• _Task goal_: Pick out each line of the records that includes the string "negative", and copy it.

• _Records to process_:
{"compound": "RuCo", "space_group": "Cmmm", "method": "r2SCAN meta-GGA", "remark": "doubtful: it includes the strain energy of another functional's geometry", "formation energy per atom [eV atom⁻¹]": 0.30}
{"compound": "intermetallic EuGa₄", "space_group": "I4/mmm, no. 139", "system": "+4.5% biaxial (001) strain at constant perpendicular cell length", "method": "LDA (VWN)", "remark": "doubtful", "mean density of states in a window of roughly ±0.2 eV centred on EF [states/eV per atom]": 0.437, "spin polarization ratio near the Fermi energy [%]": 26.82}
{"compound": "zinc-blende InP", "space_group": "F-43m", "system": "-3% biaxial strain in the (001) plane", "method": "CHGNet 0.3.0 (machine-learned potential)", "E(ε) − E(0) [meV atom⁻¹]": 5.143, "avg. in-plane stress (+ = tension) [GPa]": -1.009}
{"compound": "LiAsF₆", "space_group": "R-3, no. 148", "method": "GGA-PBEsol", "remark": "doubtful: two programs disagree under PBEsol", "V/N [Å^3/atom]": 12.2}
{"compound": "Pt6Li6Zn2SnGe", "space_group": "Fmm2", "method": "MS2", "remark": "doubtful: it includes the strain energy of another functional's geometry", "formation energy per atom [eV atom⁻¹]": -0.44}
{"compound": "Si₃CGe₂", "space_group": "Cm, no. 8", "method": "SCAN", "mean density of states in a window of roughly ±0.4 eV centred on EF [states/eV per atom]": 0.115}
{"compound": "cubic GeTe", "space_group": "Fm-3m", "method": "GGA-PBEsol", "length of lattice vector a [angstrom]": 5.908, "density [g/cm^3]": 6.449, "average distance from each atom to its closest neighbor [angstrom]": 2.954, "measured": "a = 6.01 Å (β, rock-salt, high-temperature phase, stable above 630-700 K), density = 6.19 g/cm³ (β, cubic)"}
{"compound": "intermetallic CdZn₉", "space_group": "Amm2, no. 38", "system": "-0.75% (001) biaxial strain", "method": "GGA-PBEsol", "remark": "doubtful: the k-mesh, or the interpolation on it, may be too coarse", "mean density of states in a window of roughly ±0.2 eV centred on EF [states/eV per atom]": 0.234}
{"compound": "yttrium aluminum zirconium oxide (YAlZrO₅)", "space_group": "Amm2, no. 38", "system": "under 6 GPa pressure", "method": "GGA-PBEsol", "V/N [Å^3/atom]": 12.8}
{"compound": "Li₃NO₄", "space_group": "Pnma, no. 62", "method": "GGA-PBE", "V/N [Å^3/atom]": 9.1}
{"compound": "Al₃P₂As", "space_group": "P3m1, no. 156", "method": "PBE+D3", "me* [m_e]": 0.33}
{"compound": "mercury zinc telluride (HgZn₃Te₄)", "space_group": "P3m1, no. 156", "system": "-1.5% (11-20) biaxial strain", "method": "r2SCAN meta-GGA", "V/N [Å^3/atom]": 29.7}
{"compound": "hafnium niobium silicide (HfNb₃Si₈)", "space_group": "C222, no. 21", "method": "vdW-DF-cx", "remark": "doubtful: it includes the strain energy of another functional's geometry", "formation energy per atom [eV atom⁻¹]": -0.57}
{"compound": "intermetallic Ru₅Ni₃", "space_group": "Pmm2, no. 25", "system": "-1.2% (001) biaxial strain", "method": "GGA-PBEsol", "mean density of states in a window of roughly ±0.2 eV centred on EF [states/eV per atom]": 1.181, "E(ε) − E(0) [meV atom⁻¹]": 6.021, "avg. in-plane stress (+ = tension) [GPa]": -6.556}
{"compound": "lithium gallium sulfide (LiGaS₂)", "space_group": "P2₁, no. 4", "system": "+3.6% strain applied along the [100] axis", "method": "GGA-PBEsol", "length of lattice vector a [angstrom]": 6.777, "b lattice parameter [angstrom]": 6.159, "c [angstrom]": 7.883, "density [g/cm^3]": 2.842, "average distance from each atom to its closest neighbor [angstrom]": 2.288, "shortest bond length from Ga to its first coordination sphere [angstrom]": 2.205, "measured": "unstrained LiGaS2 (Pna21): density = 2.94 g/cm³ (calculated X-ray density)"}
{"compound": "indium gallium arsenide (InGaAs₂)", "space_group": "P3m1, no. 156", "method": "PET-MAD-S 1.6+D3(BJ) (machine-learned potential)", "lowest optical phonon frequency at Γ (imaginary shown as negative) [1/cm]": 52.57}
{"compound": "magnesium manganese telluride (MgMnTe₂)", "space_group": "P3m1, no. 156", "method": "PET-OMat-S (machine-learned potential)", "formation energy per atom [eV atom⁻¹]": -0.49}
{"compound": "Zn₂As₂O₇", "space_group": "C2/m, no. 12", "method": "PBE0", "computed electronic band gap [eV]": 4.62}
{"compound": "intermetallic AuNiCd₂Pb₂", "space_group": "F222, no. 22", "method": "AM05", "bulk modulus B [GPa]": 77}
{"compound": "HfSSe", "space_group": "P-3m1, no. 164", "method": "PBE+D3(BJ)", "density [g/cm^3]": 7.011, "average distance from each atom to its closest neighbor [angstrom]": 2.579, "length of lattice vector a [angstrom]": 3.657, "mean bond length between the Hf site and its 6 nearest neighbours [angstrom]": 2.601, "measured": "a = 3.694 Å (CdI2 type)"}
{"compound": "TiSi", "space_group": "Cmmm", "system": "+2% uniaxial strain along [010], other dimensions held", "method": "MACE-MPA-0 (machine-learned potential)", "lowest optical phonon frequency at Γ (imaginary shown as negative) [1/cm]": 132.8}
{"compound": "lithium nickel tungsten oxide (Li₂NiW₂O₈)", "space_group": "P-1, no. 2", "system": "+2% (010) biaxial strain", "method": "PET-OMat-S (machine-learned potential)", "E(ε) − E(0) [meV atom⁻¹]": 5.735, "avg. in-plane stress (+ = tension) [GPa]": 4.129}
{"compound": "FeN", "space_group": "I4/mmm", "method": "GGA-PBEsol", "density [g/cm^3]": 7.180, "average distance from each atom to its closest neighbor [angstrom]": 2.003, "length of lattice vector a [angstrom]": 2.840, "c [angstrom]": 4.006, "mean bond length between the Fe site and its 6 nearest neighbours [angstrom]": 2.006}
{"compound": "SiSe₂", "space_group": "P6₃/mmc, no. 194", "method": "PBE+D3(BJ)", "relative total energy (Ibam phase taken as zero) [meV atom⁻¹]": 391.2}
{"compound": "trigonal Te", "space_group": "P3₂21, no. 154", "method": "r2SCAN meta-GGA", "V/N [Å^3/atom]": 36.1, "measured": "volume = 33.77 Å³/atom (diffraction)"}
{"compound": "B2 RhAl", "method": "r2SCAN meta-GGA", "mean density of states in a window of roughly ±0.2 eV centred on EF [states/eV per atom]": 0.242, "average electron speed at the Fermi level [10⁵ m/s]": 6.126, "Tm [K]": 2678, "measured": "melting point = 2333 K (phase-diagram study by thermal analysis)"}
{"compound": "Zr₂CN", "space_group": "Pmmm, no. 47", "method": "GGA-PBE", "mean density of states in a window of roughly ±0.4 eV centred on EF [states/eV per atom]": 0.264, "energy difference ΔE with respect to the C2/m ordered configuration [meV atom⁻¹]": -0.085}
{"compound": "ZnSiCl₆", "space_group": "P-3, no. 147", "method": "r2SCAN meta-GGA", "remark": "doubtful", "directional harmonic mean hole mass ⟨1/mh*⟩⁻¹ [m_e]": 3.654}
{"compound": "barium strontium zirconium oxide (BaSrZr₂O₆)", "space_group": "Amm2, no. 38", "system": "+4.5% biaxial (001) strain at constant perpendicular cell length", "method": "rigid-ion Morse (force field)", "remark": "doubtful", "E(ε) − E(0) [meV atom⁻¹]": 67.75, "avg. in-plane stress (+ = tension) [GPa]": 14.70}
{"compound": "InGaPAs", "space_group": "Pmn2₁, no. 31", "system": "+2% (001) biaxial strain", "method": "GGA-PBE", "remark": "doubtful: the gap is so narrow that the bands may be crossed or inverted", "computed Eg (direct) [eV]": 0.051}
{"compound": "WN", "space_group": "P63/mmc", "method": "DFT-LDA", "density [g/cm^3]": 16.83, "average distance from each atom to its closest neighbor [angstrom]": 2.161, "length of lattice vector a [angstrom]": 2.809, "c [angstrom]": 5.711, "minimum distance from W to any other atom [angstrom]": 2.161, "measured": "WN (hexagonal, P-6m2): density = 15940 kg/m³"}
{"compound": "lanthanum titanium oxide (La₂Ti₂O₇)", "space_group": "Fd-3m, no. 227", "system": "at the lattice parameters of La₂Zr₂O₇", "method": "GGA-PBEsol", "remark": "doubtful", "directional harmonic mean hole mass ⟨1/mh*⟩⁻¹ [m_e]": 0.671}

• _Exercise result_:
{"compound": "indium gallium arsenide (InGaAs₂)", "space_group": "P3m1, no. 156", "method": "PET-MAD-S 1.6+D3(BJ) (machine-learned potential)", "lowest optical phonon frequency at Γ (imaginary shown as negative) [1/cm]": 52.57}
{"compound": "TiSi", "space_group": "Cmmm", "system": "+2% uniaxial strain along [010], other dimensions held", "method": "MACE-MPA-0 (machine-learned potential)", "lowest optical phonon frequency at Γ (imaginary shown as negative) [1/cm]": 132.8}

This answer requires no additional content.